Exercise instructions:
According to the article on the red meat industry, which company was formed as a result of moves to solve the woes of dairy farmers?

Supplied text:
****

The meat industry needs to stop chewing the fat.

The hopes and fears farmers in the red meat sector are not being assuaged by the endless talkfests going on around the country.

Farmers can clearly see time is not on their side and it is time for action. The calls for progress grow louder and increasingly appeals are being made for the Government to step in.

It is a similar situation to that which dairy farmers found themselves in the late 1990s. Moves to solve their woes lead to the formation of Fonterra. Here the Government played a pivotal role and there is growing sentiment for it to do the same again for the red meat industry.

There has been a call from foundation Fonterra chairman Henry van der Heyden to look at such a model “as time is running out”.

“A decade ago, our sheep and dairy farmers were in about the same relative position receiving a price that was about half of that received by farmers in the UK. Today our dairy farmers are looking at slightly more return than their British counterparts,” he said.

By contrast a Kiwi farmer receives a little over 60% of what a UK farmer gets.

Van der Heyden said the parallels were clear between the deadlock blocking the red meat sector from achieving its potential and the challenges faced by dairy farmers before the founding of Fonterra. He did not pretend it had been easy then as farmers were loyal to their own co-ops much as they are now.

The turning point was when the chairmen of the co-ops put their differences aside. It is something that would have to happen with red meat as well.

****

Information shown:
-10.009], [-8.624, 4.351, -8.56], [-4.298, 8.764, -8.391], [-0.002, 4.278, -8.43], [0.002, 8.629, -8.351], [-4.229, 4.315, -8.36], [0.006, 10.797, -6.841], [-4.307, 6.532, -6.897], [-4.322, 10.902, -6.885], [0.001, 2.128, -6.905], [0.004, 6.442, -6.88], [2.16, 6.478, -5.344], [-2.16, 2.16, -5.344], [-2.16, 6.478, -5.344], [-2.16, 10.797, -5.344], [-6.478, 6.478, -5.344], [2.16, 8.638, -3.818], [-2.16, 4.319, -3.818], [-2.16, 8.638, -3.818], [-6.478, 4.319, -3.818], [2.16, 4.319, -3.818], [-4.319, 8.638, -2.29], [0.0, 0.0, -2.29], [0.0, 4.319, -2.29], [0.0, 8.638, -2.29], [-4.319, 4.319, -2.29], [-4.319, 10.797, -0.764], [0.0, 2.16, -0.764], [0.0, 6.478, -0.764], [-4.319, 2.16, -0.764], [-4.319, 6.478, -0.764], [-2.16, 6.478, 0.764], [-2.16, 10.797, 0.764], [-6.478, 6.478, 0.764], [2.16, 6.478, 0.764], [-2.16, 2.16, 0.764], [-2.16, 8.638, 2.29], [-6.478, 4.319, 2.29], [2.16, 4.319, 2.29], [2.16, 8.638, 2.29], [-2.16, 4.319, 2.29], [0.0, 4.319, 3.818], [0.0, 8.638, 3.818], [-4.319, 4.319, 3.818], [-4.319, 8.638, 3.818], [4.319, 8.638, 3.818], [0.0, 6.478, 5.344], [-4.319, 2.16, 5.344], [-4.319, 6.478, 5.344], [-4.319, 10.797, 5.344], [0.0, 2.16, 5.344], [-6.484, 6.537, 6.864], [2.201, 6.442, 6.885], [-2.175, 2.146, 6.881], [-2.172, 6.411, 6.848], [-2.154, 10.784, 6.951], [-6.318, 4.426, 8.434], [2.215, 8.618, 8.407], [-2.136, 4.29, 8.442], [-2.206, 8.505, 8.436], [2.128, 4.32, 8.498], [0.032, 7.997, 9.811], [0.116, 0.27, 9.841], [-4.363, 8.114, 10.054], [-0.049, 4.935, 9.99], [-4.181, 4.638, 10.14], [-3.852, 10.756, 11.008], [-0.19, 10.504, 11.055], [1.46, 3.513, 12.229], [0.088, 0.732, 12.438], [-1.173, 5.033, 12.439], [0.215, 7.81, 12.474], [-4.151, 6.445, 12.366], [-2.659, 2.07, 12.523], [-5.574, 3.612, 12.566], [-2.705, 9.262, 12.589], [3.02, 6.433, 12.567], [-3.436, 11.451, 13.756], [-0.55, 10.063, 13.761], [-1.972, 7.14, 13.71], [-6.308, 5.732, 13.723], [-0.548, 2.847, 13.765], [2.315, 8.585, 13.778], [-3.397, 4.288, 13.777], [0.936, 5.676, 13.8], [-4.869, 8.566, 13.83], [0.174, 0.669, 15.02], [0.174, 7.869, 15.033], [-1.244, 4.989, 15.028], [1.609, 3.538, 15.032], [-5.579, 3.566, 15.051], [-4.142, 6.419, 15.014], [-2.706, 9.305, 15.065], [-2.715, 2.125, 15.049], [3.077, 6.416, 15.071], [-0.539, 10.029, 16.358], [2.338, 8.59, 16.351], [-3.416, 11.474, 16.354], [-1.981, 7.145, 16.343], [0.907, 5.708, 16.354], [-4.856, 8.577, 16.356], [-3.417, 4.274, 16.343], [-0.539, 2.826, 16.348], [-6.294, 5.713, 16.34], [-2.696, 9.308, 17.657], [0.18, 7.868, 17.65], [3.063, 6.431, 17.66], [-4.134, 6.426, 17.644], [-1.26, 4.99, 17.641], [1.624, 3.545, 17.651], [-5.574, 3.551, 17.653], [-2.697, 2.109, 17.655], [0.184, 0.671, 17.647], [-0.538, 10.027, 18.936], [2.343, 8.587, 18.932], [-3.412, 11.468, 18.934], [-1.978, 7.146, 18.933], [0.903, 5.707, 18.932], [-4.853, 8.587, 18.937], [-3.417, 4.268, 18.933], [-0.535, 2.829, 18.931], [-6.293, 5.707, 18.932], [-2.692, 9.304, 20.272], [0.183, 7.865, 20.265], [3.065, 6.427, 20.271], [-4.134, 6.428, 20.27], [-1.257, 4.989, 20.266], [1.624, 3.548, 20.267], [-5.574, 3.55, 20.269], [-2.696, 2.109, 20.27], [0.186, 0.67, 20.268], [-4.851, 8.588, 21.562],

****

Completed task:
Fonterra